## Task prompt
An exact, complete copy of the data that follows is needed.

## Supplied material
GGA-PBEsol run on In3GaP3Bi [Pmm2] finished: near-Fermi-level density of states (DOS, window half-width ≈ 0.2 eV) = 0.067 states/eV per atom
r²SCAN+rVV10 run on Sr2ZrTaO6 [P4/mmm] finished: near-Fermi-level density of states (DOS, window half-width ≈ 0.2 eV) = 0.191 states/eV per atom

Calculated properties

Q: What does HSE06 give for YAg5S4 (space group Immm)?
A: The computed band-gap energy is 1.1 eV.

Task: estimate the HSE06 result for hexagonal RhCuO2 (space group P6_3/mmc, no. 194).
Answer: computed band-gap energy 2.2 eV
In experiments on RhCuO2 (R-3m), the optical gap is 1.9 eV (roughly, at an unstated temperature, by diffuse reflectance, on a powder).

Task: estimate the HSE06 result for monoclinic BiYCl6 (space group C2, no. 5).
Answer: computed band-gap energy 5.1 eV

Q: What does r²SCAN give for tetragonal Al2AgV (space group P4/mmm, no. 123)?
A: The computed band-gap energy is 0.0 eV.

Q: What does HSE06 give for C14H16S4 (space group P-1)?
A: The computed band-gap energy is 3.1 eV.

Q: What does HSE06 give for trigonal PdAg2Rb3Cl9 (space group P-3m1, no. 164)?
A: The computed band-gap energy is 0.0 eV.

Task: estimate the HSE06 result for tetragonal ReRb2OCl5 (space group I4mm, no. 107).
Answer: computed band-gap energy 2.1 eV

Q: What does r²SCAN give for tetragonal Co6VSi (space group P4/mmm, no. 123)?
A: The computed band-gap energy is 0.0 eV.

Task: estimate the HSE06 result for β-molybdenum disilicide.
Answer: computed band-gap energy 0.5 eV

Task: estimate the HSE06 result for tetragonal BaH2O (space group P4/nmm, no. 129).
Answer: computed band-gap energy 3.9 eV

Q: What does HSE06 give for tetragonal In2PdSrSi (space group I4mm, no. 107)?
A: The computed band-gap energy is 0.0 eV.

Q: What does r²SCAN give for orthorhombic IrYbGe (space group Pnma, no. 62)?
A: The computed band-gap energy is 0.0 eV.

DFT results

PBEsol predicts that Rb$_4$K$_8$SbAsBi$_2$ (Imm2) (at 2 GPa) has an a of 5.949 Å, a b-axis lattice constant of 20.20 Å, a unit-cell edge length c of 10.30 Å, a crystal density of 3.406 g/cm3, a mean distance to the closest neighbouring atom of 3.336 Å and a distance from arsenic to the closest atom in its first coordination shell of 3.234 Å.

LDA gives MoZr$_5$N$_5$ (C2/m) (keeping the HfZr$_5$N$_5$ lattice) a mean density of states in a window of roughly ±0.4 eV centred on E$_F$ of 0.525 states/eV per atom.

PET-OMAD-S (machine-learned potential) gives Sr$_2$Cu$_2$O$_5$ (Pbam) a volume per atom of 12.1 Å3/atom.

PBEsol gives CoNiB (Aem2) a formation energy from the elements of -0.31 eV/atom.

LDA predicts that ordered Sn$_{0.5}$Si$_{0.5}$O$_2$ (F$\bar{4}$3m) has an effective mass of electrons of 0.50 m_0.

r2SCAN predicts that RuAl$_3$ (P6$_3$/mmc) has a volume per atom of 15.2 Å3/atom.

PET-OMAD-S (machine-learned potential) predicts that Cu$_3$AgCd$_2$Si$_2$Se$_8$ (C2) has an incompressibility of 63 GPa.

r2SCAN predicts that YScAu2Si2 (P3m1) (at 4 GPa) has a mean density of states in a window of roughly ±0.2 eV centred on E$_F$ of 0.446 states/eV per atom.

## Result
GGA-PBEsol run on In3GaP3Bi [Pmm2] finished: near-Fermi-level density of states (DOS, window half-width ≈ 0.2 eV) = 0.067 states/eV per atom
r²SCAN+rVV10 run on Sr2ZrTaO6 [P4/mmm] finished: near-Fermi-level density of states (DOS, window half-width ≈ 0.2 eV) = 0.191 states/eV per atom

Calculated properties

Q: What does HSE06 give for YAg5S4 (space group Immm)?
A: The computed band-gap energy is 1.1 eV.

Task: estimate the HSE06 result for hexagonal RhCuO2 (space group P6_3/mmc, no. 194).
Answer: computed band-gap energy 2.2 eV
In experiments on RhCuO2 (R-3m), the optical gap is 1.9 eV (roughly, at an unstated temperature, by diffuse reflectance, on a powder).

Task: estimate the HSE06 result for monoclinic BiYCl6 (space group C2, no. 5).
Answer: computed band-gap energy 5.1 eV

Q: What does r²SCAN give for tetragonal Al2AgV (space group P4/mmm, no. 123)?
A: The computed band-gap energy is 0.0 eV.

Q: What does HSE06 give for C14H16S4 (space group P-1)?
A: The computed band-gap energy is 3.1 eV.

Q: What does HSE06 give for trigonal PdAg2Rb3Cl9 (space group P-3m1, no. 164)?
A: The computed band-gap energy is 0.0 eV.

Task: estimate the HSE06 result for tetragonal ReRb2OCl5 (space group I4mm, no. 107).
Answer: computed band-gap energy 2.1 eV

Q: What does r²SCAN give for tetragonal Co6VSi (space group P4/mmm, no. 123)?
A: The computed band-gap energy is 0.0 eV.

Task: estimate the HSE06 result for β-molybdenum disilicide.
Answer: computed band-gap energy 0.5 eV

Task: estimate the HSE06 result for tetragonal BaH2O (space group P4/nmm, no. 129).
Answer: computed band-gap energy 3.9 eV

Q: What does HSE06 give for tetragonal In2PdSrSi (space group I4mm, no. 107)?
A: The computed band-gap energy is 0.0 eV.

Q: What does r²SCAN give for orthorhombic IrYbGe (space group Pnma, no. 62)?
A: The computed band-gap energy is 0.0 eV.

DFT results

PBEsol predicts that Rb$_4$K$_8$SbAsBi$_2$ (Imm2) (at 2 GPa) has an a of 5.949 Å, a b-axis lattice constant of 20.20 Å, a unit-cell edge length c of 10.30 Å, a crystal density of 3.406 g/cm3, a mean distance to the closest neighbouring atom of 3.336 Å and a distance from arsenic to the closest atom in its first coordination shell of 3.234 Å.

LDA gives MoZr$_5$N$_5$ (C2/m) (keeping the HfZr$_5$N$_5$ lattice) a mean density of states in a window of roughly ±0.4 eV centred on E$_F$ of 0.525 states/eV per atom.

PET-OMAD-S (machine-learned potential) gives Sr$_2$Cu$_2$O$_5$ (Pbam) a volume per atom of 12.1 Å3/atom.

PBEsol gives CoNiB (Aem2) a formation energy from the elements of -0.31 eV/atom.

LDA predicts that ordered Sn$_{0.5}$Si$_{0.5}$O$_2$ (F$\bar{4}$3m) has an effective mass of electrons of 0.50 m_0.

r2SCAN predicts that RuAl$_3$ (P6$_3$/mmc) has a volume per atom of 15.2 Å3/atom.

PET-OMAD-S (machine-learned potential) predicts that Cu$_3$AgCd$_2$Si$_2$Se$_8$ (C2) has an incompressibility of 63 GPa.

r2SCAN predicts that YScAu2Si2 (P3m1) (at 4 GPa) has a mean density of states in a window of roughly ±0.2 eV centred on E$_F$ of 0.446 states/eV per atom.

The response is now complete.